Bruce Murphy of Milwaukee Magazine thinks that he has the lowdown on Wisconsin Manufacturers & Commerce and, who knows, maybe he has. Murphy argues (with, it seems, not much evidence) that WMC supports Judge Annette Ziegler for Supreme Court because he expects her to be pro-business. He points out, properly, I think that "judicial restraint" and "pro-business" are not synonymous.
In fact, a fairly standard interpretation of American constitutional history is that an early paroxysm of judicial activism was "pro-business" with the Court striking down progressive and New Deal economic regulation without adequate constitutional justification in what is frequently known as the Lochner era.
Different people define restraint and activism in different ways and others deny that there is any such distinction. (Sometimes I wish we could use more precise terms.) In my view, however, what distinguishes "activism" from "restraint" (and the terms are admittedly relative) is not "anti-business v. pro-business" or even "liberal v. conservative." Rather the distinction turns on the extent to which a judge bases his decision on some external authority rooted in the consent of the governed, i.e., a statute or the constitution, interpreted in some way that makes it something other than whatever the judge wants it to be. As Chief Justice Roberts has said, a judge is like an umpire. A judge enforces the rules; she doesn't make them. This implies that the rules come from somewhere else and that they are sufficiently definite to be "applied" rather than "discovered."
It is for this reason that Murphy is wrong when he says that an argument that the a ban on same sex marriage violates the United States Constitution is not activist. He expresses disbelief that "an activist is someone who wants our laws and amendments to conform to our nation’s founding document .... This would tickle James Madison."

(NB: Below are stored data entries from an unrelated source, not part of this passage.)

First-principles data

When Br3 Cl3 Cs2 Pb2 (space group R-3m) (+1% biaxial strain in the (0001) plane) is calculated with HSE06@PBE, the calculated direct band gap is 2.220 eV. As measured, unstrained CsPbBr1.5Cl1.5 (alloy, Pnma) has a band gap of 2.72 eV.
When Pb2TiSnO6 (space group Amm2) is calculated with TPSS (remark: doubtful: it includes the strain energy of another functional's geometry), the formation energy from the elements is -1.95 eV/atom.
When Cu1 Ga1 In1 O4 (space group R3m) (+0.75% uniaxial strain along [11-20]) is calculated with PET-OMat-S (machine-learned potential), the volume per atom is 12.0 A^3/atom.
We ran optB88-vdW on Au1 Cu1 Sn2 (space group P-3m1) (-1.5% uniaxial strain along [1-100]) and found that its density of states within about 0.2 eV of the Fermi energy is 0.321 states/eV per atom.
When Hf1 Nb1 Si3 Ta1 (space group I4mm) is calculated with PBEsol, the mass density is 8.633 g/cm³, the average nearest-neighbor distance ⟨dNN⟩ is 2.561 angstrom, the cell parameter a is 3.651 angstrom, the c-axis lattice parameter is 15.48 angstrom and the avg. NN distance at the Si site (6 neighbors) is 2.582 angstrom.
We ran PBE on Cl1 Mg2 P1 (space group P3m1) and found that its mass density is 2.169 g/cm³, its average nearest-neighbor distance ⟨dNN⟩ is 2.514 angstrom, its cell parameter a is 3.951 angstrom, its c-axis lattice parameter is 6.514 angstrom and its avg. NN distance at the Cl site (4 neighbors) is 2.742 angstrom.
When Hf1 O8 Ti1 W2 (space group P2/m) (-2.4% biaxial strain in the (001) plane) is calculated with r2SCAN, the cell parameter a is 4.694 angstrom, the lattice parameter b is 2.884 angstrom, the c-axis lattice parameter is 9.920 angstrom, the mass density is 8.930 g/cm³, the average nearest-neighbor distance ⟨dNN⟩ is 1.980 angstrom and the smallest first-neighbour distance of tungsten is 1.908 angstrom.
We ran HSE06@PBE on O3 Pb1 Zr1 (space group P4mm) (-2% biaxial strain in the (001) plane) and found that its calculated direct band gap is 3.905 eV.
We ran HSE06@PBE on cubic perovskite CsCaF3 and found that its calculated direct band gap is 9.041 eV.
When Cd2 Se1 Te1 (space group P3m1) is calculated with r2SCAN (remark: without LO-TO splitting), the highest Γ-point phonon frequency is 174 cm^-1.
We ran PBE on Co1 Nb2 Ru3 Ti2 (space group Fmmm) (-2.25% biaxial strain in the (100) plane) (remark: doubtful) and found that its calculated bandgap energy is 0.00 eV.
When fcc Fe (space group Fm-3m) is calculated with PW91 (remark: not the ground state), the net magnetic moment μ is 1.03 Bohr magnetons per atom. As measured, Fe (fcc, Fm-3m) has a saturation moment per atom of 2.5 μB (film, metastable fcc, epitaxial, high-spin, lattice constant 3.65 A).
We ran MACE-MPA-0 (machine-learned potential) on La1 Na1 O6 Pb2 (space group Amm2) and found that its formation energy from the elements is -1.70 eV/atom.
We ran GW (G₀W₀@PBE) on Li2 O3 Si1 (space group Cmc21) (-3.6% biaxial strain in the (001) plane) and found that its calculated bandgap energy is 8.56 eV.
We ran PBE on Hf1 O8 Ti3 (space group P2) (+2.25% biaxial strain in the (001) plane) and found that its calculated direct band gap is 2.661 eV.
We ran PBEsol on GaAlO3 (space group Cm) (-1.5% biaxial strain in the (001) plane) and found that its cell parameter a is 11.88 angstrom, its lattice parameter b is 2.938 angstrom, its c-axis lattice parameter is 5.777 angstrom, its mass density is 4.905 g/cm³, its average nearest-neighbor distance ⟨dNN⟩ is 1.821 angstrom and its smallest first-neighbour distance of oxygen is 1.774 angstrom.
When hexagonal Ag2O (+2% uniaxial strain along [11-20], other dimensions held) is calculated with PBE, the calculated bandgap energy is 0.00 eV. When unstrained Ag2O (Pn-3m) is measured, the band gap is 1.35 eV (approximate).
We ran PBEsol on Ga1 N6 Sc2 Y3 (space group Cm) and found that its avg. NN distance at the Y site (6 neighbors) is 2.389 angstrom.
We ran PBE on rhombohedral LaAlO3 (+2% biaxial strain in the (0001) plane) and found that its volume per atom is 11.6 A^3/atom. When unstrained LaAlO3 (R-3c) is measured, the volume is 10.85 Å³/atom (diffraction).
When In6P5As (space group C222) is calculated with PBE0@PBE, the calculated bandgap energy is 1.63 eV.
We ran MACE-MPA-0 (machine-learned potential) on Co1 Fe2 Ni2 (space group R-3m) and found that its formation energy from the elements is 0.02 eV/atom.
We ran PBE on AgCuAl2 (space group P3m1) and found that its volume per atom is 15.6 A^3/atom.
When C1 Pb1 Sn1 V1 (space group P3m1) is calculated with PBEsol, the formation energy from the elements is 0.82 eV/atom.
When C2 Nb1 Y1 (space group R-3m) is calculated with LDA, the electronic density of states at the Fermi level N(EF) is 0.173 states/eV per atom and the Fermi velocity averaged over the Fermi surface is 5.228 10⁵ m/s.
We ran PBE on Ba1 Ca1 O6 Ti2 (space group P4/mmm) (+0.75% biaxial strain in the (001) plane) and found that its electron effective mass is 0.56 m_0.
We ran RPBE on Al5 Co1 Mo1 Ti1 (space group P4/mmm) and found that its volume per atom is 14.9 A^3/atom.
When Co1 F7 Li4 (space group F-43m) is calculated with PET-OMat-S (machine-learned potential), the volume per atom is 12.1 A^3/atom.
We ran PBE+D3(BJ) on Pt1 S2 Se2 Sn1 (space group Pm) (-2.4% uniaxial strain along [010]) and found that its total energy per atom referenced to zero strain is 4.722 meV atom⁻¹ and its applied uniaxial stress (σ > 0 for tension) is -2.938 GPa.
When BP (space group P63/mmc) (+1% uniaxial strain along [1-100]) is calculated with rev-vdW-DF2, the cell parameter a is 3.232 angstrom, the c-axis lattice parameter is 7.103 angstrom, the mass density is 2.173 g/cm³, the average nearest-neighbor distance ⟨dNN⟩ is 1.857 angstrom, the smallest first-neighbour distance of phosphorus is 1.857 angstrom and the maximum first-shell bond length around phosphorus is 1.866 angstrom. When unstrained BP (cubic, F-43m) is measured, the density is 2.97 g/cm³.
We ran PBE on NaAg4Br5 (space group C2/m) (+2.4% biaxial strain in the (001) plane, other dimensions held) and found that its total energy per atom referenced to zero strain is 5.758 meV atom⁻¹ and its direction-averaged in-plane stress σip (positive for tension) is 1.488 GPa.
When KF (space group Fm-3m) (+0.5% uniaxial strain along [111]) is calculated with PBE+D3(BJ), the volume per atom is 19.2 A^3/atom. When unstrained KF (Fm-3m) is measured, the volume is 19.11 Å³/atom (diffraction).
We ran PBE+D3(BJ) on S1 Se3 W2 (space group P3m1) and found that its formation energy from the elements is -0.66 eV/atom.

My guess is that James Madison would be more than "tickled" by the idea that the United States Constitution creates a right for two men to marry. "Nonplussed" might be more like it.
The reason that the argument that a same-sex marriage ban is unconstitutional is "activist" is that it is not fairly inferable from the constitution itself. It would either have to be based on some notion of "privacy" - a term that is not itself found in the document and that is not capable of principled definition drawn from the constitution - or in a novel interpretation of the equal protection clause. That novel interpretation would have to apply the clause in a way that its framers would have opposed (and yes they did intend that it be applied to blacks) or would have to adopt a form of garden variety equal protection review that would have no limiting principle and empower the court to strike down virtually any law it did not like.
Whatever you feel about same-sex marriage, the idea that a judge should find that it is compelled (or, for that matter, prohibited) by the United State Constitution is about as activist as you can get.
Whether WMC wants a "restrained" or "pro-business" justice is something I do not pretend to know and I am not going to express a judgment about any of the candidates running for the state supreme court. But in our current judicial environment (particularly in Wisconsin), activist decisions most often yield results that can be characterized as "liberal" or "anti-business." As I said, restraint does not have to equal conservative or pro-business and often, in our history, it has not. Still, it wouldn't be crazy for WMC to conclude that they are better off with a justice who has a philosophy of "restraint" than one who does not. Whether it has gotten it right is, I hope, one of the things that the campaign will explore.